--- DOCUMENT EXCERPT ---

Summer Interlude (1951)/Summer With Monika
(1953/Ingmar Bergman/Criterion Blu-rays)
Picture:
A Sound: B+ Extras: D/B+ Films: A
Too often exciting, controversial, or subversive films
that inspire new modes of creation and viewership become, after decades of
adoring adulation and intertextual quotation, white elephants bloated by their
reputations. Ingmar Bergman's films have
certainly befallen this fate. The Seventh Seal, for example, has been
so quoted, parodied, and picked clean that it's nearly impossible to watch
today solely for its beauty and solemnity — we're too busy ticking off moments
of pop culture metastasization.

---

List every film title that appears in the review of the Ingmar Bergman Blu-rays, including its heading.

--- RECORDED DATA ---

0.5, 1.0, 0.3842], ["Si", 0.6667, 0.3333, 0.3842], ["Si", 0.8333, 0.6667, 0.3842], ["Si", 0.8333, 0.1667, 0.3842], ["C", 0.1667, 0.6667, 0.3702], ["C", 0.3333, 0.0, 0.3702], ["C", 0.1667, 0.1667, 0.3702], ["C", 0.3333, 0.5, 0.3702], ["C", 0.5, 0.8333, 0.3702], ["C", 0.5, 0.3333, 0.3702], ["C", 0.6667, 0.6667, 0.3702], ["C", 0.8333, 0.0, 0.3702], ["C", 0.6667, 0.1667, 0.3702], ["C", 0.8333, 0.5, 0.3702], ["C", 0.0, 0.8333, 0.3702], ["C", 0.0, 0.3333, 0.3702], ["H", 0.1667, 0.6667, 0.3465], ["H", 0.3333, 0.0, 0.3465], ["H", 0.1667, 0.1667, 0.3465], ["H", 0.3333, 0.5, 0.3465], ["H", 0.5, 0.8333, 0.3465], ["H", 0.5, 0.3333, 0.3465], ["H", 0.6667, 0.6667, 0.3465], ["H", 0.8333, 0.0, 0.3465], ["H", 0.6667, 0.1667, 0.3465], ["H", 0.8333, 0.5, 0.3465], ["H", 0.0, 0.8333, 0.3465], ["H", 0.0, 0.3333, 0.3465], ["Si", 0.0026, 0.4996, 0.9988], ["Si", 0.1645, 0.8331, 0.0011], ["Si", 0.0025, 0.0035, 0.9985], ["Si", 0.1657, 0.3319, 0.0006], ["Si", 0.3336, 0.6675, 0.0015], ["Si", 0.335, 0.1661, 0.0016], ["Si", 0.5024, 0.5009, 0.9986], ["Si", 0.6662, 0.8327, 0.9992], ["Si", 0.499, 0.9959, 0.0021], ["Si", 0.6665, 0.3324, 0.9995], ["Si", 0.8305, 0.6649, 0.9974], ["Si", 0.8334, 0.1664, 0.9993], ["C", 0.1667, 0.6676, 0.0143], ["C", 0.3328, 0.9985, 0.0151], ["C", 0.1677, 0.1666, 0.0138], ["C", 0.3338, 0.4995, 0.0131], ["C", 0.5009, 0.8316, 0.0145], ["C", 0.5006, 0.3342, 0.0139], ["C", 0.667, 0.667, 0.0133], ["C", 0.8343, 0.9995, 0.0128], ["C", 0.6667, 0.1653, 0.0137], ["C", 0.8346, 0.5002, 0.0123], ["C", 0.9975, 0.8337, 0.0124], ["C", 0.9995, 0.3322, 0.0141], ["Si", 0.1663, 0.6667, 0.0559], ["Si", 0.3332, 0.9996, 0.0564], ["Si", 0.1665, 0.1665, 0.0558], ["Si", 0.3335, 0.4998, 0.0555], ["Si", 0.5003, 0.8328, 0.0562], ["Si", 0.5003, 0.3339, 0.0556], ["Si", 0.6669, 0.6667, 0.0552], ["Si", 0.8338, 0.9996, 0.0552], ["Si", 0.667, 0.1667, 0.0556], ["Si", 0.8335, 0.5001, 0.0549], ["Si", 0.9988, 0.8333, 0.0551], ["Si", 0.9995, 0.333, 0.0556], ["C", 0.1667, 0.5, 0.0696], ["C", 0.3333, 0.8333, 0.0696], ["C", 0.1667, 1.0, 0.0696], ["C", 0.3333, 0.3333, 0.0696], ["C", 0.5, 0.6667, 0.0696], ["C", 0.5, 0.1667, 0.0696], ["C", 0.6667, 0.5, 0.0696], ["C", 0.8333, 0.8333, 0.0696], ["C", 0.6667, 1.0, 0.0696], ["C", 0.8333, 0.3333, 0.0696], ["C", 0.0, 0.6667, 0.0696], ["C", 0.0, 0.1667, 0.0696], ["Si", 0.1667, 0.5, 0.1116], ["Si", 0.3333, 0.8333, 0.1116], ["Si", 0.1667, 1.0, 0.1116], ["Si", 0.3333, 0.3333, 0.1116], ["Si", 0.5, 0.6667, 0.1116], ["Si", 0.5, 0.1667, 0.1116], ["Si", 0.6667, 0.5, 0.1116], ["Si", 0.8333, 0.8333, 0.1116], ["Si", 0.6667, 1.0, 0.1116], ["Si", 0.8333, 0.3333, 0.1116], ["Si", 0.0, 0.6667, 0.1116], ["Si", 0.0, 0.1667, 0.1116], ["C", 0.1667, 0.6667, 0.1256], ["C", 0.3333, 0.0, 0.1256], ["C", 0.1667, 0.1667, 0.1256], ["C", 0.3333, 0.5, 0.1256], ["C", 0.5, 0.8333, 0.1256], ["C", 0.5, 0.3333, 0.1256], ["C", 0.6667, 0.6667, 0.1256], ["C", 0.8333, 0.0, 0.1256], ["C", 0.6667, 0.1667, 0.1256], ["C", 0.8333, 0.5, 0.1256], ["C", 0.0, 0.8333, 0.1256], ["C", 0.0, 0.3333, 0.1256], ["Si", 0.1667, 0.6667, 0.1675], ["Si", 0.3333, 0.0, 0.1675], ["Si", 0.1667, 0.1667, 0.1675], ["Si", 0.3333, 0.5, 0.1675], ["Si", 0.5, 0.8333, 0.1675], ["Si", 0.5, 0.3333, 0.1675], ["Si", 0.6667, 0.6667, 0.1675], ["Si", 0.8333, 0.0, 0.1675], ["Si", 0.6667, 0.1667, 0.1675], ["Si", 0.8333, 0.5, 0.1675], ["Si", 0.0, 0.8333, 0.1675], ["Si", 0.0, 0.3333, 0.1675], ["C", 1.0, 0.5, 0.1813], ["C", 0.1667, 0.8333, 0.1813], ["C", 0.0, 0.0, 0.1813], ["C", 0.1667, 0.3333, 0.1813], ["C", 0.3333, 0.6667, 0.1813], ["C", 0.3333, 0.1667, 0.1813], ["C", 0.5, 0.5, 0.1813], ["C", 0.6667, 0.8333, 0.1813], ["C", 0.5, 1.0, 0.1813], ["C", 0.6667, 0.3333, 0.1813], ["C", 0.8333, 0.6667, 0.1813], ["C", 0.8333, 0.1667, 0.1813], ["Si", 1.0, 0.5, 0.2233], ["Si", 0.1667, 0.8333, 0.2233], ["Si", 0.0, 0.0, 0.2233], ["Si", 0.1667, 0.3333, 0.2233], ["Si", 0.3333, 0.6667, 0.2233], ["Si", 0.3333, 0.1667, 0.2233], ["Si", 0.5, 0.5, 0.2233], ["Si", 0.6667, 0.8333, 0.2233], ["Si", 0.5, 1.0, 0.2233], ["Si", 0.6667, 0.3333, 0.2233], ["Si", 0.8333, 0.6667, 0.2233], ["Si", 0.8333, 0.1667, 0.2233], ["C", 0.1667, 0.6667, 0.2372], ["C", 0.3333, 0.0, 0.2372], ["C", 0.1667, 0.1667, 0.2372], ["C", 0.3333, 0.5, 0.2372], ["C", 0.5, 0.8333, 0.2372], ["C", 0.5, 0.3333, 0.2372], ["C", 0.6667, 0.6667, 0.2372], ["C", 0.8333, 0.0, 0.2372], ["C", 0.6667, 0.1667, 0.2372], ["C", 0.8333, 0.5, 0.2372], ["C", 0.0, 0.8333, 0.2372], ["C", 0.0, 0.3333, 0.2372], ["H", 0.1667, 0.6667, 0.261], ["H", 0.3333, 0.0, 0.261], ["H", 0.1667, 0.1667, 0.261], ["H", 0.3333, 0.5, 0.261], ["H", 0.5, 0.8333, 0.261], ["H", 0.5, 0.3333, 0.261], ["H", 0.6667, 0.6667, 0.261], ["H", 0.8333, 0.0, 0.261], ["H", 0.6667, 0.1667, 0.261], ["H", 0.8333, 0.5, 0.261], ["H", 0.0, 0.8333, 0.261], ["H", 0.0, 0.3333, 0.261], ["Ga", 0.6788, 0.9016, 0.9265], ["Ga", 0.4499, 0.0141, 0.8917], ["O", 0.4038, 0.3618, 0.7514], ["O", 0.2983, 0.7283, 0.8011], ["O", 0.3939, 0.541, 0.911], ["O", 0.945, 0.0846, 0.7006], ["O", 0.784, 0.0923, 0.8397], ["O", 0.3867, 0.2127, 0.8043], ["O", 0.6171, 0.801, 0.8053], ["O", 0.7419, 0.2964, 0.8045], ["Ga", 0.1574, 0.5643, 0.8261], ["Ga", 0.1773, 0.4984, 0.9443], ["O", 0.0336, 0.0565, 0.8613], ["Ga", 0.5463, 0.1981, 0.8167], ["O", 0.0227, 0.3854, 0.6925], ["O", 0.5923, 0.1768, 0.9106], ["Ga", 0.3046, 0.8134, 0.9433], ["O", 0.0243, 0.503, 0.9633], ["O", 0.6641, 0.3217, 0.6435], ["O", 0.8578, 0.0402, 0.9109], ["O", 0.4568, 0.8463, 0.6986], ["Ga", 0.3253, 0.8474, 0.668], ["O", 0.542, 0.7728, 0.8583], ["O", 0.1336, 0.0393, 0.7486], ["O", 0.7032, 0.1662, 0.6947], ["O", 0.5501, 0.3328, 0.6932], ["O", 0.0596, 0.4837, 0.7893], ["Ga", 0.3963, 0.3809, 0.8997], ["O", 0.6949, 0.4472, 0.7569], ["O", 0.6503, 0.8213, 0.6457], ["O", 0.4827, 0.9982, 0.8184], ["Ga", 0.9688, 0.7512, 0.8261], ["O", 0.1603, 0.6746, 0.6878], ["O", 0.5875, 0.6618, 0.7581], ["O", 0.2332, 0.5688, 0.8627], ["O", 0.6021, 0.456, 0.9058], ["O", 0.6521, 0.3184, 0.9636], ["Ga", 0.9398, 0.47, 0.7154], ["O", 0.1926, 0.3694, 0.6453], ["O", 0.1651, 0.83, 0.6434], ["Ga", 0.277, 0.879, 0.8263], ["Ga", 0.3488, 0.4661, 0.7273], ["O", 0.3127, 0.4786, 0.8047], ["O", 0.3471, 0.1921, 0.6446], ["O", 0.1389, 0.921, 0.8088], ["O", 0.2608, 0.2941, 0.7001], ["Ga", 0.73, 0.8412, 0.7409], ["O", 0.8742, 0.4258, 0.8777], ["O", 0.6995, 0.9866, 0.7518], ["Ga", 0.4469, 0.6621, 0.7842], ["O", 0.3622, 0.0223, 0.6902], ["O", 0.8411, 0.779, 0.8502], ["O", 0.491, 0.0024, 0.644], ["Ga", 0.9881, 0.1621, 0.8376], ["O", 0.8673, 0.7927, 0.7557], ["O", 0.5876, 0.5333, 0.8181], ["Ga", 0.4003, 0.9561, 0.7243], ["O", 0.8221, 0.6634, 0.9613], ["Ga", 0.7063, 0.144, 0.7361], ["Ga", 0.3904, 0.6802, 0.889], ["Ga", 0.5324, 0.3176, 0.735], ["O", 0.1603, 0.3299, 0.9636], ["O", 0.0668, 0.3536, 0.9142], ["Ga", 0.5476, 0.7514, 0.681], ["O", 0.0707, 0.9237, 0.904], ["O", 0.0124, 0.348, 0.8404], ["O", 0.337, 0.1515, 0.9649], ["Ga", 0.6845, 0.3543, 0.8918], ["Ga", 0.6079, 0.9332, 0.8297], ["O", 0.0063, 0.5172, 0.6421], ["Ga", 0.1734, 0.0091, 0.9402], ["Ga", 0.1131, 0.1687, 0.7235], ["O", 0.319, 0.6068, 0.751], ["O", 0.32, 0.9992, 0.8621], ["Ga", 0.5035, 0.1534, 0.9481], ["O", 0.8488, 0.5372, 0.6913], ["O", 0.443, 0.5617, 0.6932], ["Ga", 0.5388, 0.163, 0.6717], ["Ga", 0.1933, 0.0902, 0.7876], ["O", 0.8347, 0.1613, 0.9631], ["O", 0.6217, 0.2501, 0.8551], ["Ga", 0.0431, 0.8264, 0.7372], ["Ga", 0.4002, 0.3812, 0.8231], ["Ga", 0.0068, 0.6922, 0.6692], ["O", 0.0245, 0.0285, 0.9611], ["O", 0.271, 0.1941, 0.9118], ["Ga", 0.1398, 0.3601, 0.7825], ["O", 0.0958, 0.1859, 0.8025], ["O", 0.329, 0.6769, 0.6446], ["Ga", 0.1904, 0.6675, 0.7623], ["O", 0.8542, 0.3273, 0.7448], ["O", 0.8632, 0.6098, 0.7992], ["Ga", 0.6631, 0.6075, 0.9378], ["O", 0.4983, 0.8727, 0.9073], ["O", 0.0058, 0.6139, 0.7458], ["O", 0.6557, 0.8255, 0.963], ["O", 0.3437, 0.3068, 0.8601], ["Ga", 0.898, 0.9009, 0.891], ["O", 0.5259, 0.1342, 0.7439], ["O", 0.1216, 0.3197, 0.7444], ["O", 0.8442, 0.1656, 0.6427], ["Ga", 0.8831, 0.2003, 0.6806], ["Ga", 0.3509, 0.3485, 0.6648], ["Ga", 0.7179, 0.6122, 0.7747], ["Ga", 0.8561, 0.4457, 0.7768], ["Ga", 0.1559, 0.5189, 0.6644], ["O", 0.2385, 0.8525, 0.7477], ["Ga", 0.6497, 0.7024, 0.8387], ["O", 0.329, 0.6715, 0.9643], ["O", 0.3279, 0.9782, 0.9229], ["O", 0.7179, 0.7595, 0.9088], ["Ga", 0.0686, 0.4876, 0.8884], ["Ga", 0.8999, 0.9112, 0.6798], ["O", 0.7253, 0.8089, 0.7004], ["Ga", 0.9843, 0.1844, 0.9397], ["O", 0.2101, 0.6518, 0.9139], ["O", 0.0116, 0.8371, 0.6967], ["O", 0.8333, 0.6573, 0.6447], ["O", 0.1043, 0.7046, 0.84], ["Ga", 0.6877, 0.4806, 0.6666], ["O", 0.1654, 0.8406, 0.9643], ["O", 0.9849, 0.982, 0.6447], ["O", 0.5232, 0.4903, 0.6446], ["Ga", 0.2075, 0.0853, 0.8775], ["O", 0.4876, 0.9839, 0.9652], ["O", 0.5085, 0.5039, 0.9626], ["Ga", 0.8136, 0.2913, 0.8431]]}, "definitions": "The barrier for holes is the channel's valence edge less the insulator's, and that for electrons is the insulator's conduction edge less the channel's. By our own rule, the glass's valence edge passes over one filled level for every 20 anions, which in oxides usually puts it 0.2 to 0.7 eV under the highest, and with nitrogen can put it further. Its conduction edge passes over up to as many empty levels that are spread over fewer than ten atoms.", "run_times": ["r²SCAN and HSE06 on the channel's crystal (8 atoms): 8 s on 16 vCPUs (Intel Xeon).", "melt, quench and vibrations of the glass with PET-MAD, 6 runs (125 atoms): 2,142 to 2,286 s each on 4 vCPUs (AMD EPYC).", "r²SCAN relaxation of the glass in the DFT code, 6 runs (125 atoms): 135 to 645 s each on 16 vCPUs (AMD EPYC, Intel Xeon).", "levels of the glass in the DFT code, once with HSE06 and twice with dielectric-dependent PBE0, 6 runs (125 atoms): 434 to 827 s each on 16 vCPUs (AMD EPYC).", "melt and quench of the insulator on the channel with PET-MAD, 10 runs (295 atoms): 834 to 2,271 s each on 16 vCPUs (AMD EPYC, Intel Xeon).", "r²SCAN relaxation of the stack in the DFT code, 10 runs (391 atoms): 189 to 667 s each on 16 vCPUs (AMD EPYC, Intel Xeon)."]}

---

SOLUTION FOR THIS PROBLEM -
Summer Interlude, Summer With Monika, The Seventh Seal